> _Passage for review_:
============================================================
It’s innumerate I would argue. There are a lot of “ought to be” aspects to life but it’s not a very useful layer of thought. I prefer thinking about “what is” and from there think about changing things for the better. By “what is” I’m referring to empiricism, collecting data and using numbers to facilitate reason. The two modes, what ought to be vs what is, needn’t be incompatible, though acceptance is a difficult first step for many. In any case, if there is solid empirical evidence for the yimby-topian fantasies I hear, about how mixed used shopping plazas will solve the worlds ills, literally, I’ve yet to be convinced by any of it but I’d love to read any studies you might provide.
Public policy constantly requires leaps of faith to try to make the country better. You can't know that providing housing to the homeless helps them until you actually try it for the first time.

What is: Based on currently available numbers, there are about 59 vacant housing units for every homeless person in the U.S.[1]. We do not have a shortage of houses, but instead a shortage of desire to house the homeless.

What makes you think we, as one of the most powerful countries in the world, cannot provide housing to the homeless?

Also, if you want to actually have a conversation about this, I would appreciate if you don't belittle my comments.

[1]: https://www.self.inc/info/empty-homes/

I agree that vacant units, and units that are unsafe due to lead, asbestos, etc... are a very real problem and a good target for public policy. I think the idea that I often hear, that we can build new homes until rents are so low it decreases homelessness, to be a poorly thought out idea. To see a good example of how it turns out, look at San Jose’s new google village. Homelessness increases while the developers and google get rich, and the public get a few hundred “low income” studio apartments that if they don’t sit vacant will end up renting to the googlers who are the only ones who can actually afford the $3000 “low income” rent, for example.
============================================================
> _Work instructions_:
- A) According to the discussion about housing and homelessness, about how many vacant housing units are there for every homeless person in the U.S.?
- B) In the discussion about housing and homelessness, one writer explains what they mean with the words "I'm referring to". List the three things named there.
============================================================
# Band alignment by G₀W₀ for S7: PoGeO3

Its self-consistent runs, the preliminary ones and those for corrections included. Energies and band edges depend on the cutoff and k-points, and different programs and functionals share no zero. A gap that is reported also takes in k-points off these meshes. More runs aren't shown, and the results use them
| Program | Functional | Cutoff (eV) | Cell | Å³/atom | k-points | Energy (eV) | Band edges on its mesh (eV) | Pressure (GPa) | Largest force (eV/Å) |
| --- | --- | --- | --- | --- | --- | --- | --- | --- | --- |
| Our DFT code | r2scan+rvv10 | 500 | Ge4Po4O12 | 13.857 | 16 | −91629.72830 | 10.6922 11.6527 | −0.828 | 0.0752 |
| Our DFT code | r2scan+rvv10 | 500 | Ge4Po4O12 | 13.857 | 53 | −91629.73041 | 10.7831 11.6528 | −0.828 | 0.0751 |
| Our DFT code | r2scan+rvv10 | 500 | Ge4Po4O12 | 13.857 | 32 | −91629.73028 | 10.8395 11.7109 |  |  |
| Our DFT code | r2scan+rvv10 | 500 | Po8O24Ge8 | 28.485 | 8 | −183254.19391 | 2.4982 3.2986 | −0.508 | 0.6301 |
| Our DFT code | r2scan+rvv10 | 500 | Po8O24Ge8 | 28.485 | 14 | −183254.19508 | 2.5041 3.2973 | −0.508 | 0.6294 |
| Our DFT code | r2scan+rvv10 | 500 | Ge4Po4O12 | 13.857 | 76 | −91629.73019 | 10.7529 11.6528 | −0.828 | 0.0751 |
| Our DFT code | r2scan+rvv10 | 500 | Po8O24Ge8 | 24.591 | 11 | −183256.07001 | 3.3656 4.1217 | −1.113 | 0.5600 |
| Our DFT code | r2scan+rvv10 | 500 | Po8O24Ge8 | 24.591 | 16 | −183256.07014 | 3.3831 4.1214 | −1.112 | 0.5573 |
| Our DFT code | r2scan+rvv10 | 500 | Ge4Po4O12 | 13.857 | 62 | −91629.73030 | 10.7478 11.6528 | −0.828 | 0.0751 |
| Our DFT code | r2scan+rvv10 | 500 | Po12O36Ge12 | 21.013 | 11 | −274885.81625 | 5.1440 5.6730 | −1.039 | 0.1323 |
| Our DFT code | r2scan+rvv10 | 500 | Po12O36Ge12 | 21.013 | 16 | −274885.81847 | 5.1555 5.6721 | −1.038 | 0.1319 |
| Our DFT code | r2scan+rvv10 | 500 | Ge4Po4O12 | 13.857 | 28 | −91629.73008 | 10.8163 11.6904 | −0.828 | 0.0750 |
| VASP | r2scan+rvv10 | 600 | Ge4Po4O12 | 13.857 | 31 | −385.76375 |  | −0.139 | 0.0207 |

Further known sources of error: the limited number of empty bands.
DAV:   4    -0.131725018938E+03    0.41463E-03   -0.41489E-03  2488   0.293E-01    0.131E+00
DAV:   5    -0.131724459381E+03    0.55956E-03   -0.19367E-03  2272   0.203E-01    0.267E-01
DAV:   6    -0.131724517583E+03   -0.58201E-04   -0.53197E-04  2264   0.859E-02    0.109E-01
DAV:   7    -0.131724514458E+03    0.31242E-05   -0.45237E-05  2344   0.324E-02    0.451E-02
DAV:   8    -0.131724517668E+03   -0.32099E-05   -0.14286E-05  2344   0.154E-02    0.757E-03
DAV:   9    -0.131724518099E+03   -0.43114E-06   -0.11843E-06  1472   0.519E-03
   1 F= -.13172452E+03 E0= -.13172452E+03  d E =-.780896E-22

Br, as DFT relaxed it:
Cmce; a 6.776, b 4.182, c 8.652, α 90.0, β 90.0, γ 90.0
Br 8f 0.500 0.646 0.117
Br–Br contacts of 2.36 Å.

The relaxation of Br on the coarser k-mesh, printed by the script:
step  energy/eV  volume/Å³  force/(eV/Å)  pressure/GPa  cycles
   1  -52.21474    136.246        0.0557        -0.662       7
   2  -52.23058    133.533        0.0527        -0.547       9
   3  -52.26442    127.345        0.0112        -0.397      10
   4  -52.26892    119.713        0.0194         0.273      11
   5  -52.27252     123.01        0.0198        -0.044      10
   6  -52.27262    122.603        0.0126         0.039       9

VASP's OSZICAR for Br, on the final 9×9×4 k-mesh:
       N       E                     dE             d eps       ncg     rms          rms(c)
DAV:   1    -0.522728698829E+02   -0.52273E+02   -0.50107E-01  4856   0.392E+00    0.344E-01
DAV:   2    -0.522728690687E+02    0.81416E-06   -0.12284E-02  6104   0.526E-01    0.220E-01
DAV:   3    -0.522726440331E+02    0.22504E-03   -0.31074E-03  5552   0.272E-01    0.415E-02
DAV:   4    -0.522726588733E+02   -0.14840E-04   -0.49470E-04  5800   0.962E-02    0.270E-02
DAV:   5    -0.522726794504E+02   -0.20577E-04   -0.51083E-05  5856   0.389E-02    0.733E-03
DAV:   6    -0.522726788043E+02    0.64610E-06   -0.17114E-06  5408   0.592E-03
   1 F= -.52272679E+02 E0= -.52272679E+02  d E =-.150736E-13

The lowest of them:
P-1; a 6.842, b 7.816, c 12.401, α 72.5, β 87.8, γ 72.7
Er 2i 0.281 0.388 0.078
Te 2i 0.417 0.927 0.364
Br 2i 0.442 0.457 0.865
Br 2i 0.005 0.258 0.991
Br 2i 0.559 0.029 0.145
Br 2i 0.133 0.316 0.289
Br 2i 0.157 0.808 0.302
Br 2i 0.714 0.126 0.431
Br 2i 0.301 0.379 0.585
Er has 6 Br at 2.73–2.79 Å; Te has 4 Br at 2.47–2.82 Å.

The lowest states of the two searches for ErTeBr5Cl2, in the potential:
group  atoms  Å³/atom  meV/atom
P1        18    31.74       0.0
P1        18    31.76       0.0
P1        18    31.86       0.5
P1        18    31.79       1.2
P1        18    31.95       1.9
P1        18    31.64       2.4
P1        18    31.47      15.7
P1        18    33.24      16.4
P1        18    31.30      17.0
P1        18    33.27      17.1
P1        18    33.43      17.3
P1        18    31.27      17.3

The lowest of them:
P1; a 6.771, b 7.302, c 13.044, α 99.8, β 91.1, γ 115.4
Er 0.297 0.077 0.086
Er 0.710 0.920 0.917
Te 0.642 0.784 0.299
Te 0.349 0.216 0.695
Br 0.443 0.717 0.455
Br 0.548 0.288 0.539
Br 0.258 0.420 0.182
Br 0.734 0.572 0.818
Br 0.291 0.717 0.968
Br 0.145 0.424 0.671
Br 0.050 0.875 0.604
Br 0.944 0.123 0.389
Br 0.611 0.989 0.730
Br 0.844 0.575 0.321
Cl 0.137 0.139 0.910
Cl 0.392 0.009 0.261
Cl 0.868 0.856 0.091
Cl 0.691 0.249 0.029
Er has 6 Br/Cl at 2.54–2.80 Å; Te has 3 Br at 2.46–2.51 Å.

The lowest states of the two searches for Er2TeBr7Cl3, in the potential:
group  atoms  Å³/atom  meV/atom
P1        13    31.80       0.0
P1        26    31.74       0.3
P1        13    31.40       0.4
P1        26    31.73       0.7
P1        13    31.82       0.9
P1        26    31.55       1.0
P1        26    31.55       1.0
P1        26    31.54       1.1
P1        26    31.27       1.5
P1        26    32.00       2.0
P1        26    31.79       2.1
P1        26    31.64       2.8

The lowest of them:
P1; a 6.885, b 7.271, c 9.771, α 105.2, β 94.2, γ 116.2
Er 0.709 0.801 0.206
Er 0.421 0.201 0.205
Te 0.159 0.502 0.573
Br 0.552 0.391 0.988
Br 0.988 0.964 0.026
Br 0.152 0.079 0.405
Br 0.288 0.539 0.270
Br 0.190 0.861 0.694
Br 0.550 0.624 0.671
Br 0.008 0.341 0.760
Cl 0.661 0.109 0.389
Cl 0.448 0.871 0.037
Cl 0.789 0.568 0.348
Er has 7 Br/Cl at 2.62–2.97 Å; Te has 3 Br at 2.46–2.47 Å.

The lowest states of the two searches for Er3Te2Br13Cl4, in the potential:
group  atoms  Å³/atom  meV/atom
P1        22    31.31       0.0
P1        22    31.51       0.3
P1        22    32.63       0.3
P1        22    31.72       0.4
P1        44    31.32       0.5
P1        44    31.44       0.8
P1        44    32.79       2.6
P1        44    32.91       4.2
P1        44    33.00       4.4
P1        44    32.73       5.6
P1        44    33.11       7.0
P1        44    32.82       7.8

The lowest of them:
P1; a 6.906, b 9.808, c 11.399, α 68.3, β 73.9, γ 83.6
Er 0.073 0.840 0.968
Er 0.086 0.220 0.013
Er 0.538 0.469 0.017
Te 0.678 0.038 0.686
Te 0.314 0.734 0.323
Br 0.360 0.912 0.418
Br 0.027 0.609 0.502
Br 0.790 0.961 0.496
Br 0.370 0.162 0.614
Br 0.962 0.916 0.213
Br 0.881 0.267 0.571
Br 0.551 0.547 0.424
Br 0.442 0.742 0.821
Br 0.921 0.476 0.853
Br 0.431 0.380 0.836
Br 0.758 0.290 0.192
Br 0.180 0.578 0.158
Br 0.696 0.702 0.072
Cl 0.876 0.096 0.917
Cl 0.351 0.010 0.961
Cl 0.296 0.236 0.165
Cl 0.009 0.870 0.746
Er has 7 Br/Cl at 2.60–3.04 Å; Te has 3 Br at 2.45–2.52 Å.

The lowest states of the two searches for KEr3TeBr10Cl4, in the potential:
group  atoms  Å³/atom  meV/atom
P1        19    32.82       0.0
P1        19    32.90       0.8
P1        19    33.07       1.1
P1        38    33.07       1.2
P1        38    32.62       1.7
P1        38    33.09       1.7
P1        19    32.78       1.7
P1        38    32.69       2.6
P1        38    32.69       2.8
P1        38    32.84       3.1
P1        38    32.72       3.2
P1        38    32.73       3.2

The lowest of them:
P1; a 7.311, b 7.551, c 12.103, α 97.3, β 93.3, γ 108.9
K 0.650 0.500 0.593
Er 0.841 0.924 0.055
Er 0.106 0.791 0.320
Er 0.474 0.353 0.183
Te 0.023 0.158 0.686
Br 0.846 0.977 0.288
Br 0.835 0.844 0.831
Br 0.382 0.278 0.785
Br 0.091 0.818 0.545
Br 0.379 0.604 0.342
Br 0.950 0.416 0.807
Br 0.579 0.114 0.028
Br 0.102 0.734 0.089
Br 0.142 0.349 0.535
Br 0.665 0.045 0.578
Cl 0.127 0.246 0.077
Cl 0.817 0.466 0.301
Cl 0.554 0.607 0.051
Cl 0.391 0.113 0.328
K has 8 Br/Cl at 3.38–3.83 Å; Er has 6 Br/Cl at 2.60–2.81 Å; Te has 4 Br at 2.50–2.67 Å.

The lowest states of the two searches for KEr3Br6Cl4, in the potential:
group  atoms  Å³/atom  meV/atom
P1        28    32.08       0.0
P1        28    32.05       0.4
P1        28    32.13       0.4
P-1       28    31.97       0.5
P1        28    32.11       0.5
P-1       28    31.97       0.5
P1        28    32.32       2.4
P1        28    32.44       2.5
P1        28    32.28       2.6
P1        28    32.73       2.6
P1        28    32.32       2.7
P1        28    32.59       2.7

The lowest of them:
P1; a 7.048, b 8.136, c 16.572, α 83.0, β 81.4, γ 73.6
K 0.856 0.760 0.061
K 0.145 0.248 0.938
Er 0.496 0.752 0.501
Er 0.707 0.625 0.786
Er 0.271 0.876 0.220
Er 0.498 0.253 0.498
Er 0.724 0.126 0.780
Er 0.283 0.378 0.215
Br 0.566 0.564 0.203
Br 0.257 0.542 0.571
Br 0.256 0.905 0.058
Br 0.432 0.946 0.804
Br 0.735 0.960 0.427
Br 0.995 0.808 0.759
Br 0.000 0.192 0.242
Br 0.562 0.057 0.198
Br 0.738 0.103 0.942
Br 0.256 0.046 0.570
Br 0.739 0.463 0.429
Br 0.000 0.320 0.751
Cl 0.697 0.675 0.626
| Nearest site | ELF | Fractional position | Distance (Å) | Next nearest | Its distance (Å) |
| --- | --- | --- | --- | --- | --- |
| N2 | 0.89 | 0.000 0.833 0.050 | 0.65 | Mn | 1.51 |
| N1 | 0.87 | 0.000 0.767 0.833 | 0.67 | Mn | 1.40 |
| N3 | 0.87 | 0.650 0.200 0.950 | 0.59 | Mn | 1.48 |
| Mn | 0.72 | 0.000 0.033 0.900 | 0.45 | N1 | 1.89 |
| Sn1 | 0.68 | 0.500 0.467 0.267 | 1.38 | Sn4 | 1.55 |
| Sn4 | 0.62 | 0.600 0.067 0.367 | 1.42 | H | 2.02 |

The electron localisation function of the valence electrons in planes through H–N–Sn and N–Sn–Sn. Atoms within 0.35 Å of a plane are labelled, and values inside their cores mean nothing. Any specks or ragged edges where the density is low are numerical noise.

VASP averages an electron's electrostatic energy in the smooth density over a small sphere round each nucleus. Between atoms of one element, a lower energy tends to bind the core electrons more tightly. It isn't a core level, which also feels exchange and correlation, and the true shape of the atom's own shells inside its sphere. So calculated core levels can split by more or less. These are VASP's values in eV, with the atoms in order of atomic number.

```
 average (electrostatic) potential at core
       1 -33.8456       2-120.8242       3-121.2267       4-120.4826       5 -93.0338
       6 -80.8579       7 -80.7280       8 -80.6535       9 -80.4898
```

| Site | Energy at the core (eV) | Below the element's mean (eV) | Madelung potential of the Bader charges (V) | Of the nominal charges (V) |
| --- | --- | --- | --- | --- |
| Mn | -93.034 | 0.00 | -20.26 | -45.85 |
| Sn1 | -80.858 | +0.18 | -14.14 | -35.78 |
| Sn2 | -80.728 | +0.05 | -14.98 | -23.42 |
| Sn3 | -80.653 | -0.03 | -1.99 | +0.77 |
| Sn4 | -80.490 | -0.19 | +4.05 | +2.18 |
| H | -33.846 | 0.00 | -11.37 | -16.95 |
| N1 | -120.824 | -0.02 | +13.46 | +26.09 |
| N2 | -121.227 | +0.38 | +15.73 | +4.57 |
| N3 | -120.483 | -0.36 | +13.83 | +12.14 |

The Madelung potentials are Ewald sums over point charges at the other nuclei. A higher one binds electrons more tightly, but it leaves out the atom's own charge and the shapes of its neighbours, so it need not follow small shifts. Their energy, E = ½ Σ qV, is -7.64 eV per atom with the Bader charges and -17.54 with the nominal ones.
============================================================
> _Answer set_:
- A) About 59.

- B)
- Empiricism
- Collecting data
- Using numbers to facilitate reason